Incidentally, prioritizing Christian refugees would not merely be an altruistic gesture or the U.S. government’s way of righting its wrongs: rather, it brings many benefits to America’s security. (Unlike Muslims or even Yazidis, Christians are easily assimilated into Western nations due to the shared Christian heritage, and they bring trustworthy language and cultural skills that are beneficial to the “war on terror.”)
Finally, no one should be shocked by these recent revelations of the Obama administration’s pro-Muslim and anti-Christian policies. They fit a clear and established pattern of religious bias within his administration. For example:
Most recently, as the White House works on releasing a statement accusing ISIS of committing genocide against religious minorities such as Yazidis – who are named and recognized in the statement – Obama officials are arguing that Christians “do not appear to meet the high bar set out in the genocide treaty” and thus likely will not be mentioned.
In short, and to use the president’s own words, it is the Obama administration’s own foreign and domestic policies that are “shameful,” that are “not American,” and that do not represent “who we are.”

## TASK BRIEF:
Using the source text, state which religious minority it says is named and recognized in the statement accusing ISIS of genocide.

## GIVEN MATERIAL:

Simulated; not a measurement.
{"formula": "Ba3Se2S", "space_group": "Immm", "property": "band gap", "method": {"name": "HSE06, without phonons or spin–orbit coupling, but for the values that name the coupling", "program": "dft", "known_error": "In our tests on 150 semiconductors to which it gave 1 to 4 eV, HSE06 missed the measured gap by 0.3 eV on average, and was up to about 1 eV too narrow in ionic ones."}, "notes": ["The change that spin–orbit coupling makes to the gap is from HSE06 made self-consistent with it.", "In our tests on 16 gaps under 4 eV, HSE06 with the coupling was 0.2 eV narrower than measured on average, and it can be 1 eV narrower in an ionic crystal.", "Coordinates of k are in the reciprocal axes of the conventional cell."], "structure": {"cell": {"a": 4.618, "b": 6.543, "c": 13.868}, "sites": [["Ba", "2a", 0, 0, 0], ["Ba", "4i", 0, 0, 0.3387], ["Se", "4j", 0.5, 0, 0.1677], ["S", "2d", 0.5, 0, 0.5]], "relaxed_in": "r²SCAN+rVV10", "starting_structure": "a calculated one from the Alexandria database"}, "values": {"band_gap_eV": 2.86, "gap_type": "indirect", "valence_top_at": "Γ", "conduction_bottom_at": "zone-boundary point k = (0.5, 0, 0.5)", "least_direct_gap_eV": 3.07, "least_direct_gap_at": "zone-boundary point k = (0.5, 0, 0.5)", "band_gap_with_spin_orbit_eV": 2.74, "least_direct_gap_with_spin_orbit_eV": 2.93}, "ground_state": {"method": "r²SCAN+rVV10", "program": "dft", "energy_above_hull_meV_per_atom": 6, "band_gap_eV": 2.33, "magnetic_order": "none"}, "run_times": {"this_property": ["HSE06 single point with band energies (6 atoms, 48 k-points, bands at 3 k-points): 17 s on 16 vCPUs (AMD EPYC).", "r²SCAN+SOC single point with band energies (6 atoms, 24 k-points, with a search for the band edges over many further k-points): 12 s on 16 vCPUs (AMD EPYC).", "HSE06+SOC single point (6 atoms, 48 k-points): 70 s on 16 vCPUs (AMD EPYC).", "r²SCAN single point, 2 runs (6 atoms): 7 s (48 k-points) and 9 s (200 k-points) on 4 vCPUs (AMD EPYC).", "r²SCAN single point with band energies, 3 runs (6 atoms, 48 k-points): from 8 s (bands at 21 k-points) to 12 s (bands at 78 k-points) on 4 vCPUs (AMD EPYC), summing to 29 s.", "Together these used 29 vCPU-minutes."]}}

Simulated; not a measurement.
{"formula": "C14H4Cl2N2O6", "space_group": "P2_1/c", "property": "spin–orbit splittings at the band edges", "method": {"name": "r²SCAN with spin–orbit coupling", "program": "dft", "known_error": "In our tests on 11 semiconductors with no atom heavier than tellurium, r²SCAN's split-off energies were typically 5% under the measured ones (in Carrier and Wei, arXiv:cond-mat/0403409), while its gaps are usually too narrow, and its spin splittings have had only one test against measurement (Sakano et al., arXiv:1205.3005)."}, "notes": ["The bands, and so the gap, were made self-consistent with spin–orbit coupling, with no atom moved.", "The crystal has an inversion, which with time reversal keeps every level twofold, so no band's spins are split.", "Coordinates of k are in the reciprocal axes of the conventional cell.", "The remaining notes are on the crystal's structure and ground state.", "In a crystal of molecules, the gap in r²SCAN+rVV10 was typically 35 to 45% narrower than by G₀W₀ in our tests."], "values": {"r²SCAN_gap_without_the_coupling_eV": 2.26, "r²SCAN_gap_with_the_coupling_eV": 2.26, "valence_top_at": "near k = (0.5, 0.42, 0)", "conduction_bottom_at": "Γ", "valence_spin_splitting_meV": 0, "valence_spin_splitting_coefficient_α_eV_Å": 0, "conduction_spin_splitting_meV": 0, "conduction_spin_splitting_coefficient_α_eV_Å": 0}, "structure": {"cell": {"a": 5.858, "b": 11.328, "c": 9.735, "beta": 95.28}, "sites": [["C", "4e", 0.0118, 0.1303, 0.4933], ["C", "4e", 0.0237, 0.2464, 0.9804], ["C", "4e", 0.1357, 0.5709, 0.9126], ["C", "4e", 0.1511, 0.0601, 0.4156], ["C", "4e", 0.1764, 0.1939, 0.8973], ["C", "4e", 0.3019, 0.1158, 0.3347], ["C", "4e", 0.3189, 0.2373, 0.3249], ["H", "4e", 0.1829, 0.0988, 0.8902], ["H", "4e", 0.4407, 0.2225, 0.7615], ["O", "4e", 0.2376, 0.6249, 0.8286], ["O", "4e", 0.3636, 0.5123, 0.184], ["O", "4e", 0.4114, 0.043, 0.1302], ["N", "4e", 0.4585, 0.0487, 0.2542], ["Cl", "4e", 0.1523, 0.6515, 0.4413]], "relaxed_in": "r²SCAN+rVV10", "starting_structure": "a measured one from the Crystallography Open Database"}, "ground_state": {"method": "r²SCAN+rVV10", "program": "dft", "energy_above_hull_meV_per_atom": 497, "magnetic_order": "none"}, "notes_on_the_results": {"notes": ["Without the coupling, neither edge is a threefold level that lies clear of the other bands, so no split-off energy is given.", "The remaining notes are on the crystal's structure and ground state.", "The crystal's relaxation began in space group P2_1 with 56 atoms in the primitive cell, and ended within 0.03 Å of the higher symmetry of space group P2_1/c."]}, "run_times": {"this_property": ["r²SCAN single point, 2 runs (56 atoms): 19 s (20 k-points) and 39 s (60 k-points) on 16 vCPUs (Intel Xeon).", "r²SCAN single point with band energies, 3 runs (56 atoms, 20 k-points): from 25 s (bands at 17 k-points) to 63 s (bands at 55 k-points) on 16 vCPUs (Intel Xeon), summing to 2.2 min.", "r²SCAN+SOC single point with band energies (56 atoms, 20 k-points, with a search for the band edges over many further k-points): 1.9 min on 16 vCPUs (Intel Xeon).", "Together these used 82 vCPU-minutes."]}}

## EXERCISE SOLUTION:
Yazidis